Sheer Heart Attack is a colossal LP, the discerning rockers’ choice and my go-to Queen album*^. You need a bit of luxury every now and then.

Time to spray my bare torso, light me sympathetically and drape me next to John Deacon.


Big kudos have to go to the late, wonderful Mick Rock for the excellent cover photo here too. It is one of his very best, which really is saying something.

1118 Down.

PS: This is the real thing:

Featuring an uncredited guest appearance by the heroine of Roxy Music’s ‘In Every Dream Home A Heartache’ at 4:17.

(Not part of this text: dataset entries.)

Relaxed structures: amorphous Ga20Ge16Se64

A learned potential made each cell by melting and quenching, and DFT then relaxed it at 0 K.

A cell of the glass, with its volume free (Ga20Ge16Se64), relaxed in r2SCAN+rVV10:
100
Lattice="14.2051 0 0 0 14.2051 0 0 0 14.2051" pbc="T T T"
Ge 14.015 8.599 0.11
Ga 7.834 8.675 0.123
Se 1.401 10.472 0.124
Se 9.664 6.856 0.326
Se 5.87 7.498 0.54
Ga 13.754 12.114 0.691
Se 0.377 4.764 1.014
Ga 8.404 12.392 1.193
Se 10.2 14.106 1.518
Se 8.612 10.105 1.82
Se 11.99 10.957 1.75
Se 4.853 10.356 2.001
Se 2.777 7.47 2.084
Se 8.599 2.947 2.314
Se 13.237 8.205 2.282
Ge 2.59 9.823 2.306
Se 14.089 13.951 2.326
Se 3.436 13.853 2.414
Ge 0.641 6.511 2.606
Ga 11.893 12.963 2.94
Se 7.138 13.631 2.969
Se 1.846 2.854 3.247
Se 5.179 4.966 3.298
Ga 5.12 12.353 3.258
Se 10.884 5.983 3.809
Ga 1.6 12.953 3.765
Ga 6.901 3.448 3.915
Ge 10.107 3.791 3.937
Se 11.962 2.267 4.028
Ga 3.388 1.328 4.237
Se 1.456 10.615 4.201
Se 7.495 7.89 4.475
Se 0.244 6.053 4.85
Ge 5.704 6.47 4.994
Se 5.562 1.819 5.202
Ge 0.907 3.798 5.187
Se 11.261 13.35 5.188
Ga 9.1 6.403 5.338
Se 11.902 9.167 5.348
Ga 6.919 13.933 5.387
Se 3.939 8.009 5.485
Se 5.422 11.999 5.684
Se 1.998 0.024 5.832
Se 8.506 3.993 5.767
Se 13.11 2.71 6.033
Ge 11.677 11.341 6.29
Se 2.787 3.883 6.582
Se 8.52 0.105 7.062
Ga 3.885 13.252 7.083
Se 5.876 5.445 7.208
Se 1.442 8.529 7.343
Se 13.797 11.805 7.343
Ge 10.961 8.711 7.491
Ge 4.707 7.452 7.635
Se 9.653 6.816 7.65
Se 9.982 10.867 7.887
Se 4.673 0.825 8.399
Se 6.145 9.086 8.482
Ga 2.044 4.761 8.643
Se 3.257 11.47 8.626
Ge 0.007 9.914 8.726
Ga 6.876 0.099 8.765
Se 2.565 7.258 8.997
Se 12.562 8.298 9.216
Se 0.754 0.343 9.335
Se 14.143 3.908 9.387
Se 11.341 0.732 9.458
Se 9.797 4.119 9.671
Se 6.954 12.054 9.874
Se 3.527 3.443 10.141
Ge 1.953 12.704 10.24
Ge 1.364 2.351 10.509
Ge 12.017 12.8 10.549
Ga 4.73 11.6 10.725
Ge 9.903 2.007 10.776
Ga 6.041 8.422 10.773
Se 7.566 1.31 10.878
Se 6.139 5.975 10.939
Se 9.666 7.738 10.879
Se 0.652 10.749 10.859
Ga 8.531 5.499 11.106
Ga 7.842 13.258 11.817
Se 8.142 9.293 11.882
Se 3.451 13.266 11.932
Se 12.696 5.668 12.04
Se 4.489 9.63 12.016
Se 10.065 12.399 12.174
Se 2.409 6.383 12.307
Ga 3.055 4.057 12.544
Ge 11.243 7.367 12.712
Se 1.283 2.444 12.847
Se 13.391 13.525 12.919
Se 10.606 2.212 12.988
Se 12.207 9.464 12.988
Ga 6.124 5.584 13.446
Ge 0.385 6.33 13.435
Se 8.646 4.939 13.529
Ga 11.122 14.143 13.492
Se 6.683 12.792 13.788
Se 4.975 3.586 13.859

A cell of the glass, with its volume free (Ga20Ge16Se64), relaxed in r2SCAN+rVV10:
100
Lattice="14.1475 0 0 0 14.1475 0 0 0 14.1475" pbc="T T T"
Se 6.542 2.128 0.031
Se 2.612 1.003 0.268
Se 9.135 7.825 0.285
Se 3.318 11.393 0.494
Se 12.421 13.895 0.453
Ge 7.043 8.731 0.604
Ga 5.549 12.337 0.916
Se 8.646 13.833 1.031
Ga 2.924 5.184 1.329
Ga 4.662 1.79 1.404
Se 11.128 2.886 1.705
Ga 6.026 5.228 1.873
Se 1.966 7.33 1.888
Ga 2.697 13.305 1.909
Se 8.222 4.466 2.049
Se 6.962 10.729 2.012
Se 11.098 10.658 1.968
Ga 9.12 11.938 2.315
Ga 8.73 6.751 2.441
Ga 9.659 1.175 2.622
Se 6.284 7.555 2.658
Se 4.961 13.908 2.741
Se 4.201 3.796 2.876
Se 13.491 5.562 3.344
Se 0.889 12.721 3.3
Se 0.03 1.949 3.493
Ge 12.364 3.514 3.611
Se 10.19 7.981 3.944
Se 7.751 1.918 3.988
Se 10.998 13.791 3.952
Se 2.968 9.571 4.101
Se 13.381 9.387 4.367
Ga 12.496 7.227 4.706
Se 4.208 11.344 5.014
Se 8.907 11.992 4.98
Ge 2.207 12.664 5.254
Ge 7.774 0.075 5.451
Se 11.188 3.402 5.635
Se 7.217 10.263 5.59
Ge 0.633 1.732 5.738
Ge 1.153 9.428 5.704
Ga 11.138 1.048 5.821
Se 4.967 7.028 5.93
Se 2.771 0.736 5.972
Se 8.507 5.438 6.192
Ga 9.886 7.377 6.284
Se 13.234 0.098 6.71
Se 5.888 13.687 6.776
Se 1.056 11.467 6.937
Se 0.791 3.742 6.998
Se 12.112 6.466 7.044
Se 1.327 7.679 7.25
Se 9.082 0.934 7.323
Ge 6.714 6.363 7.305
Se 10.022 9.446 7.443
Ga 3.654 7.883 7.742
Se 6.039 3.969 8.017
Ga 6.846 9.931 7.971
Se 4.316 10.298 8.132
Se 10.841 12.43 8.554
Ga 11.573 8.213 8.723
Ga 7.379 13.696 8.671
Se 1.413 2.564 8.938
Ga 12.308 0.062 8.962
Se 11.77 2.563 9.01
Se 7.095 7.782 9.114
Se 3.406 6.508 9.742
Ge 7.664 3.123 9.763
Se 7.649 11.456 9.758
Se 13.297 9.581 9.903
Ge 4.818 4.723 10.005
Ge 13.734 3.211 10.315
Se 6.73 1.065 10.424
Se 10.246 7.136 10.428
Se 13.844 5.539 10.455
Se 3.832 10.34 10.471
Ga 11.85 11.47 10.469
Ge 10.046 2.777 10.714
Se 13.567 13.285 10.847
Se 3.714 3.114 11.3
Se 6.936 4.897 11.306
Ga 5.897 11.028 11.516
Se 9.92 0.631 11.727
Ge 11.824 5.973 11.65
Ga 13.809 8.99 12.225
Se 1.791 7.945 12.276
Se 10.367 11.293 12.334
Ge 12.241 0.482 12.393
Se 13.711 2.328 12.492
Se 10.542 4.173 12.562
Se 5.797 8.952 12.76
Ge 3.247 13.141 12.756
Se 5.866 13.137 12.792
Ga 5.398 3.693 12.901
Se 12.557 7.286 13.615
Se 14.054 10.826 13.683
Se 4.812 5.778 13.967
Ge 0.849 6.705 14.033
Se 1.137 4.378 14.137
Ge 11.881 11.609 14.119

A cell of the glass, with its volume free (Ga20Ge16Se64), relaxed in r2SCAN+rVV10:
100
Lattice="14.0961 0 0 0 14.0961 0 0 0 14.0961" pbc="T T T"
Ga 11.796 9.188 0.436
Ge 8.39 1.045 0.498
Se 9.122 12.909 0.454
Se 11.96 4.613 0.56
Se 2.728 0.187 0.955
Se 1.881 4.723 1.268
Ga 8.588 7.261 1.335
Se 9.563 9.535 1.311
Ga 5.09 8.944 1.552
Se 12.408 0.618 1.699
Ge 4.98 0.903 1.848
Se 6.11 11.066 1.783
Se 13.275 8.224 2.045
Se 2.793 8.693 2.174
Se 8.807 2.504 2.299
Ge 12.258 6.114 2.368
Se 5.174 3.111 2.576
Se 6.425 7.111 2.554
Se 1.08 11.682 2.573
Se 9.996 6.403 3.238
Ga 10.581 1.216 3.28
Ge 13.847 13.49 3.331
Ge 10.498 9.012 3.648
Se 0.988 1.355 3.835
Se 5.393 13.754 3.791
Se 13.808 5.15 3.887
Se 9.491 13.266 3.946
Ge 2.861 8.23 4.442
Se 8.318 10.167 4.466
Ga 5.68 1.896 4.616
Ga 6.849 8.24 4.64
Se 3.32 5.981 4.944
Ga 0.831 11.17 4.897
Se 12.912 12.469 5.252
Se 11.506 1.989 5.351
Se 4.772 9.472 5.403
Se 3.474 2.683 5.638
Ge 12.498 4.131 5.611
Se 0.935 8.891 5.578
Se 7.761 2.302 5.796
Ge 8.509 0.04 5.879
Ga 1.973 0.677 5.892
Se 2.858 12.448 5.947
Se 11.073 5.814 6.437
Se 7.914 7.162 6.429
Se 11.281 9.607 6.56
Ga 8.891 9.346 6.71
Se 6.745 12.733 6.702
Ga 4.194 6.31 7.123
Se 6.161 4.749 7.416
Se 13.922 3.804 7.492
Se 4.66 8.633 7.628
Se 10.114 13.559 7.635
Ge 4.351 3.201 7.768
Se 1.117 0.67 8.144
Ge 1.906 12.566 8.15
Se 5.148 1.092 8.323
Ga 12.423 5.431 8.394
Se 0.365 10.856 8.446
Ge 8.209 12.466 8.546
Ga 11.705 8.821 8.728
Se 8.067 10.151 8.861
Se 3.121 4.953 8.978
Se 13.698 7.532 9.04
Se 9.173 2.265 9.21
Se 9.818 7.314 9.545
Ge 2.093 9.436 9.559
Ga 6.834 1.815 9.825
Se 3.593 11.737 9.812
Ga 5.537 5.2 9.867
Se 6.104 7.442 10.166
Se 10.947 5.366 10.304
Se 11.475 10.712 10.305
Se 7.511 13.558 10.745
Ge 9.471 0.94 11.157
Se 0.288 13.274 11.246
Se 3.569 1.104 11.303
Se 6.099 3.49 11.375
Ga 10.139 8.966 11.397
Ga 13.73 7.472 11.527
Se 11.56 0.022 11.634
Ge 2.597 13.11 11.564
Se 0.58 5.343 11.71
Ga 13.479 11.09 11.682
Se 1.05 9.4 12.027
Ga 6.848 7.877 12.418
Se 8.215 9.881 12.369
Se 11.604 7.605 12.74
Se 9.139 2.495 12.893
Se 0.129 2.111 13.111
Ga 2.488 2.013 13.207
Se 4.744 8.821 13.269
Se 8.047 6.094 13.465
Ge 5.748 11.317 13.498
Se 3.528 4.071 13.795
Ge 0.093 4.356 13.818
Se 3.092 12.249 13.797
Se 6.137 0.559 13.93
Se 12.801 11.355 14.032
Ga 11.355 13.323 13.951

A cell of the glass, with its volume free (Ga20Ge16Se64), relaxed in r2SCAN+rVV10:
100
Lattice="14.3044 0 0 0 14.3044 0 0 0 14.3044" pbc="T T T"
Se 13.707 7.575 0.245
Ga 13.819 2.308 0.324
Ga 2.523 4.805 0.341
Se 6.506 8.778 0.278
Se 4.17 2.893 0.668
Ga 8.548 7.742 0.673
Se 10.387 13.586 0.8
Ga 4.749 7.296 0.901
Se 2.684 13.126 0.927
Ge 10.493 1.583 1.619
Ga 0.327 13.698 1.658
Ga 3.069 1.108 1.884
Se 3.287 9.019 1.934
Se 8.547 5.658 1.975
Se 6.401 12.512 2.024
Se 10.444 8.845 2.114
Se 8.261 1.819 2.279
Se 0.722 1.696 2.412
Se 1.566 5.244 2.546
Ga 13.69 6.392 2.494
Ga 8.417 13.694 2.477
Se 4.925 5.608 2.582
Se 13.521 11.979 2.824
Ge 11.516 13.221 2.944
Se 12.066 4.894 3.21
Ga 10.436 6.574 3.19
Ga 2.066 7.508 3.392
Se 11.946 1.199 3.473
Ga 6.866 6.425 3.539
Se 14.163 8.215 3.907
Se 4.178 0.912 3.952
Se 6.987 8.827 4.043
Ga 4.603 9.391 3.959
Ge 5.316 13.134 4.035
Se 9.685 12.468 4.138
Se 3.729 11.519 4.635
Se 3.39 4.144 5.447
Se 6.867 4.949 5.496
Se 9.998 7.257 5.496
Se 3.362 7.847 5.459
Se 9.995 3.161 5.759
Se 6.634 13.703 5.944
Se 0.818 10.653 6.135
Se 0.448 13.021 6.119
Se 13.788 1.896 6.328
Ge 9.118 5.243 6.381
Ga 4.659 5.969 6.372
Se 0.767 5.405 6.642
Ge 7.449 8.41 6.583
Se 8.901 10.45 6.568
Ga 11.965 3.182 7.117
Se 3.274 2.606 7.227
Se 5.224 9.966 7.249
Ga 6.918 11.729 7.244
Se 10.87 13.365 7.459
Ge 1.019 3.213 7.562
Se 12.858 5.569 7.592
Se 13.935 10.394 8.194
Ge 0.534 12.585 8.451
Ga 9.814 11.571 8.552
Se 9.41 5.67 8.69
Se 5.031 6.207 8.694
Se 7.466 2.154 8.755
Se 2.97 12.45 8.776
Ge 5.266 8.522 9.166
Se 11.459 2.451 9.416
Se 7.637 12.561 9.442
Ge 9.293 3.439 9.536
Ga 11.647 14.162 9.499
Se 0.615 3.237 9.88
Ge 13.601 5.214 9.909
Se 14.014 14.147 9.943
Se 10.892 10.16 10.114
Se 3.195 8.785 10.3
Se 7.215 8.598 10.443
Ge 5.027 13.926 10.572
Ge 3.091 11.078 10.692
Se 0.62 6.916 10.828
Ge 6.769 2.634 10.985
Se 4.672 3.655 11.065
Ga 7.134 10.865 11.126
Se 11.879 5.156 11.526
Se 2.724 0.657 11.587
Se 10.512 13.85 11.582
Se 8.679 3.762 11.801
Ge 10.487 11.518 11.986
Se 4.962 11.844 12.017
Se 1.228 11.283 12.168
Se 6.452 0.747 12.482
Ga 13.765 6.002 12.713
Ga 4.351 2.036 12.773
Se 9.935 7.441 13.034
Se 8.428 11.208 13.093
Ge 1.654 13.436 13.055
Se 0.745 3.879 13.272
Se 3.474 6.482 13.36
Se 12.171 10.795 13.578
Se 13.765 14.23 13.669
Se 11.531 2.92 14.296
Ge 11.51 8.621 14.26

A cell of the glass, with its volume free (Ga20Ge16Se64), relaxed in r2SCAN+rVV10:
100
Lattice="14.2232 0 0 0 14.2232 0 0 0 14.2232" pbc="T T T"
Se 13.105 3.751 0.141
Ge 3.946 4.376 0.203
Se 9.489 8.157 0.462
Ga 9.227 1.588 0.865
Se 9.173 3.9 0.857
Se 11.633 0.743 1.286
Se 13.26 11.206 1.38
Se 13.685 7.539 1.546
Se 9.112 12.07 1.587
Ge 12.986 5.23 1.938
Ga 1 12.639 1.957
Ga 1.649 6.448 2.132
Ga 5.197 11.483 2.102
Ga 11.457 12.629 2.07
Ga 9.094 9.578 2.245
Se 4.522 3.592 2.325
Se 2.741 10.839 2.273
Se 0.698 4.415 3.09
Se 6.609 9.609 3.069
Se 5.754 13.6 3.069
Se 11.04 5.686 3.161
Se 0.931 0.296 3.361
Se 8.729 1.304 3.398
Ge 8.017 13.218 3.467
Ge 11.182 1.122 3.648
Se 3.216 7.458 3.552
Ga 12.13 7.754 3.584
Ga 4.258 5.376 3.874
Se 10.68 9.59 3.995
Se 11.589 13.127 4.508
Se 12.367 2.75 4.734
Se 6.627 5.706 4.671
Ge 14.021 13.447 5.098
Se 0.346 11.134 5.206
Ge 6.894 10.506 5.316
Se 13.807 7.791 5.39
Se 8.512 12.245 5.538
Se 3.557 4.015 5.78
Se 4.829 11.463 5.949
Se 13.849 5.584 5.972
Ge 5.792 4.102 6.352
Se 9.547 4.682 6.514
Ga 6.312 7.238 6.54
Se 6.751 2.021 6.577
Se 12.735 10.666 6.608
Se 7.947 8.927 6.695
Se 4.019 8.012 6.909
Ga 12.203 1.746 6.995
Se 14.172 0.309 7.157
Ga 11.702 5.302 7.329
Se 10.204 0.624 7.383
Ga 8.902 2.606 7.482
Ga 4.635 10.12 7.89
Se 4.274 13.943 8.065
Se 6.284 5.532 8.319
Se 1.923 5.145 8.521
Se 11.231 7.236 8.645
Se 1.418 12.142 8.645
Se 12.623 3.485 8.729
Ga 3.967 6.302 8.679
Ge 13.871 10.537 8.727
Se 10.211 11.063 8.935
Se 0.663 8.416 8.965
Se 3.017 10.692 9.652
Se 6.259 10.562 9.837
Ge 3.572 0.969 9.932
Ga 4.771 12.487 9.923
Se 7.921 13.897 9.88
Se 8.406 3.139 9.98
Se 4.616 3.065 10.164
Ge 13.041 7.485 10.151
Se 1.318 1.59 10.352
Ga 10.786 3.623 10.368
Ge 12.084 10.847 10.409
Ge 8.414 11.62 10.388
Ga 1.848 5.571 10.889
Se 3.724 7.285 10.906
Se 7.653 7.379 11.113
Ge 8.794 1.202 11.472
Ge 2.564 3.324 11.489
Se 10.598 5.524 11.748
Se 13.873 5.89 11.661
Se 12.128 8.972 11.801
Se 12.54 12.726 11.774
Se 4.386 13.885 11.757
Se 11.096 1.737 11.966
Ge 5.711 6.796 12.3
Se 8.752 11.068 12.6
Se 1.437 9.904 12.864
Ga 7.853 8.829 13.046
Se 5.906 4.588 13.055
Ga 14.093 11.693 13.223
Se 7.768 0.56 13.501
Ga 10.888 3.952 13.476
Se 2.854 2.423 13.656
Se 5.609 8.448 13.936
Se 5.192 11.771 13.945
Se 1.602 13.377 13.932
Se 2.542 6.232 14.132
Ge 2.9 11.311 14.079

A cell of the glass, with its volume free (Ga20Ge16Se64), relaxed in r2SCAN+rVV10:
100
Lattice="14.1477 0 0 0 14.1477 0 0 0 14.1477" pbc="T T T"
Ge 10.652 8.737 0.049
Se 6.776 8.897 0.399
Ga 6.361 11.248 0.37
Ga 5.858 3.202 0.568
Se 10.577 6.449 0.623
Se 13.246 1.325 0.859
Se 6.207 0.954 1.016
Se 1.203 4.827 1.221
Ge 1.456 11.979 1.414
Se 2.01 9.712 1.528
Se 7.205 4.866 1.607
Ga 13.793 9.418 1.957
Se 9.958 9.691 2.129
Se 9.845 13.179 2.102
Se 13.264 11.864 2.203
Se 2.662 13.74 2.29
Se 10.988 3.278 2.443
Se 6.736 12.007 2.614
Ge 10.539 7.471 2.758
Ga 10.025 1.143 3.146
Se 3.927 3.59 3.073
Ge 5.627 5.212 3.278
Se 5.166 7.524 3.446
Ga 4.605 12.772 3.428
Se 12.866 7.802 3.507
Se 7.865 1.983 3.834
Se 9.334 6.046 4.165
Se 4.144 10.665 4.503
Se 11.833 0.684 4.712
Ge 11.776 3.046 4.683
Se 13.828 4.214 4.887
Se 4.667 0.286 5.168
Se 8.353 9.496 5.248
Ge 3.463 4.063 5.41
Se 0.919 9.216 5.385
Ge 6.938 0.666 5.511
Ga 12.666 9.405 5.617
Se 11.754 11.541 5.573
Ge 4.644 7.043 5.719
Se 5.835 4.86 5.804
Se 2.428 6.156 5.766
Ge 2.243 11.095 5.761
Se 1.09 13.163 5.818
Ga 9.31 7.526 6.061
Se 10.247 3.641 6.402
Se 7.709 12.65 6.461
Ga 9.724 10.876 6.613
Se 11.678 7.526 6.826
Se 2.664 2.481 6.911
Ga 0.304 3.173 6.91
Se 5.192 8.723 7.211
Se 7.039 1.973 7.523
Se 13.165 1.218 7.632
Ga 10.865 2.033 8.042
Se 3.12 11.269 8.098
Ge 1.276 12.871 8.184
Se 8.508 6.643 8.256
Ge 7.802 14.076 8.413
Se 1.263 7.74 8.536
Ga 10.487 8.154 8.904
Ga 6.392 7.671 9.038
Se 9.899 10.457 8.958
Se 10.032 14.142 9.095
Se 0.269 4.225 9.189
Se 13.827 11.389 9.195
Ge 1.519 9.878 9.42
Se 2.126 0.435 9.54
Se 6.032 13.18 9.747
Ga 0.199 1.857 9.861
Se 10.394 3.557 9.93
Se 4.736 6.021 9.911
Ga 12.318 5.008 10.279
Ga 2.681 7.284 10.431
Se 6.419 9.476 10.61
Se 11.84 7.287 10.667
Se 5.498 0.923 11.033
Se 12.693 0.59 11.141
Se 2.655 9.487 11.421
Se 1.365 5.798 11.79
Ga 11.138 2.377 11.944
Se 7.822 6.107 12.168
Se 9.68 9.541 12.222
Ga 5.465 5.915 12.258
Se 1.612 2.096 12.418
Ge 7.583 8.449 12.37
Se 11.205 12.444 12.6
Se 12.388 4.307 12.696
Se 4.466 3.734 12.859
Se 7.785 12.527 12.913
Ge 0.05 0.464 13.062
Se 0.911 12.344 13.116
Ge 5.84 13.931 13.106
Se 9.339 1.859 13.353
Se 4.415 12.052 13.358
Ge 2.657 5.524 13.679
Se 13.021 9.103 13.764
Ga 0.081 3.305 13.917
Ga 12.844 11.542 13.944
Se 4.275 7.209 13.953
Ga 9.678 13.744 13.959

*only other example I can think of off the top of my head is Houses Of the Holy. Anyone else?

**quite easily as it happens, as I have dressed up as Freddie Mercury circa ’74 in order to channel the proper degree of sumptuousness to write this review. So, open fronted leopard skin leotard it is.

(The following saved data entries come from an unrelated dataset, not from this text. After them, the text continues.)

O 3.224 9.936 10.748
O 2.901 3.734 10.915
O 8.151 5.555 10.911
O 3.943 6.262 10.969
O 6.345 7.383 10.961
O 1.393 5.85 11.085
Si 4.587 0.156 11.293
O 1.628 1.369 11.413
Si 7.177 4.392 11.5
O 4.217 1.641 11.809
Si 5.255 6.513 11.825
Si 2.804 2.415 11.857
Si 9.515 3.101 12.034
O 5.874 5.047 12.157
O 5.28 9.809 12.46
O 8.079 3.649 12.605
O 0.167 4.114 12.561
Si 0.987 5.559 12.636
O 9.603 1.633 12.699
O 4.92 7.306 13.192
O 0.081 6.747 13.295
O 2.517 2.734 13.402
O 2.291 5.478 13.574
Si 5.528 8.735 13.643
B 9.88 1.322 14.002
O 7.087 8.574 14.02
B 1.511 2.648 14.287
O 0.647 1.591 14.449
O 8.906 0.821 14.833
Si 0.134 7.178 14.884
O 4.736 9.297 14.966
O 9.841 8.566 15.087
O 1.375 3.656 15.215
B 5.058 0.128 15.27
O 6.38 0.48 15.303
O 4.025 1.021 15.385
O 6.326 4.87 15.381
O 1.651 7.337 15.493
Hf 8.116 9.393 15.488
O 4.113 4.139 15.573
Hf 2.642 5.385 15.556
O 9.938 5.915 15.679
B 5.416 3.986 15.834
O 8.689 3.58 15.928
Sc 7.941 5.682 15.985
Hf 7.605 1.93 16.314
B 3.136 0.954 16.419
O 5.813 2.869 16.623
Hf 0.028 3.687 16.712
O 7.744 7.744 16.771
O 2.352 10.392 16.774
O 3.721 6.57 16.929
O 8.106 0.151 17.2
O 0.184 1.854 17.2
O 2.914 2.08 17.226
Sc 2.511 8.349 17.162
O 1.542 4.977 17.365
O 4.938 0.403 17.759
O 7.824 5.414 17.987
O 0.661 7.469 18.093
Hf 4.573 2.308 18.431
O 7.905 2.496 18.384
Hf 1.325 0.988 18.543
O 4.743 4.254 18.659
O 3.939 8.376 18.66
B 0.207 8.659 18.653
O 1.231 9.527 18.746
O 10.2 4.02 18.836
Hf 4.441 6.19 18.779
Hf 7.928 7.479 18.753
O 9.414 8.955 18.95
Hf 0.892 5.72 19.114
Hf 8.143 0.454 19.168
O 6.875 9.202 19.206
Hf 8.341 4.192 19.384
Hf 5.017 9.836 19.352
O 6.248 6.677 19.649
O 9.951 1.168 19.69
O 3.006 1.442 19.652
O 2.707 6.281 19.727
O 9.513 6.368 19.727
O 6.179 1.259 19.751
O 1.046 5.211 21.341
O 4.545 5.214 21.339
O 8.055 5.213 21.341
O 1.047 10.461 21.34
O 4.548 10.465 21.34
O 8.055 10.461 21.341
O 1.046 2.49 21.536
O 4.543 2.493 21.533
O 8.044 2.49 21.538
O 1.043 7.739 21.54
O 4.543 7.741 21.536
O 8.04 7.739 21.539
Hf 2.794 1.378 21.823
Hf 6.293 1.38 21.825
Hf 9.795 1.377 21.824
Hf 2.792 6.629 21.825
Hf 6.291 6.628 21.827
Hf 9.792 6.627 21.827
Hf 1.046 3.963 22.925
Hf 4.544 3.964 22.924
Hf 8.047 3.963 22.925
Hf 1.044 9.214 22.926
Hf 4.544 9.214 22.925
Hf 8.044 9.213 22.925
O 2.793 0.009 23.296
O 6.296 0.008 23.295
O 9.796 0.007 23.298
O 2.796 2.817 23.35
O 6.292 2.818 23.349
O 9.796 2.817 23.348
O 2.794 5.259 23.298
O 6.295 5.257 23.296
O 9.796 5.258 23.3
O 2.794 8.069 23.351
O 6.29 8.067 23.353
O 9.791 8.067 23.35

^which I hadn’t realised was a gentle nod to Jim Croce who had died the previous year.

^^not an ode to a dominatrix, despite the title. Not that I had any idea what a dominatrix was when I first heard it aged 14; if pushed to guess I’d have gone for ‘female magician‘ I suspect.

^*and from my Queen fanclub days I know I’m not alone in this.

*^when I’m not in a rare Flash Gordon mood.

21 thoughts on “Gunfire, Guillotine, Dynamite With A Laser Beam

      1. I am going to blare this all the way home in an effort to erase the incompetence that surrounds me today, its that or drugs

  1. This is one of my favorite Queen albums as well and Roger’s Tenement Funster is my favorite on the album. Just brilliant stuff the whole way through. They got away from the fantasy themes of the first two albums and just rocked out on this one.

    1. Me too. I got obsessed with them after Live Aid and was too young to go see them on their last tour. Ah well, maybe in the afterlife.

    1. Good point HMO, they never told us. They could at least have added a 5 second interlude on The Game to keep us updated, or a cryptic message etched into the run-out groove in the Ecquadorean version of Hot Space.

      It is masterful that, plus just the way Brighton Rock starts is amazing.

  2. Once again you prompt me to dig out an under-appreciated LP from the racks. I *do* recall being impressed by “Killer Queen” when it came out. This is a new sound! I thought. And it was indeed. Can’t say I’ve ever become a card-carrying subject of the realm, but certainly appreciate how they could have been Deep Purple for a more, er, satin age.

    1. Thanks Bruce. I know you’ve always had republican tendencies where this lot were concerned, but I just love how rocked up this one is.

      KQ is just absolutely sumptuous and it did tickle me to think yesterday that it probably wasn’t about a lady. Call me a naive farm boy from deepest Wales.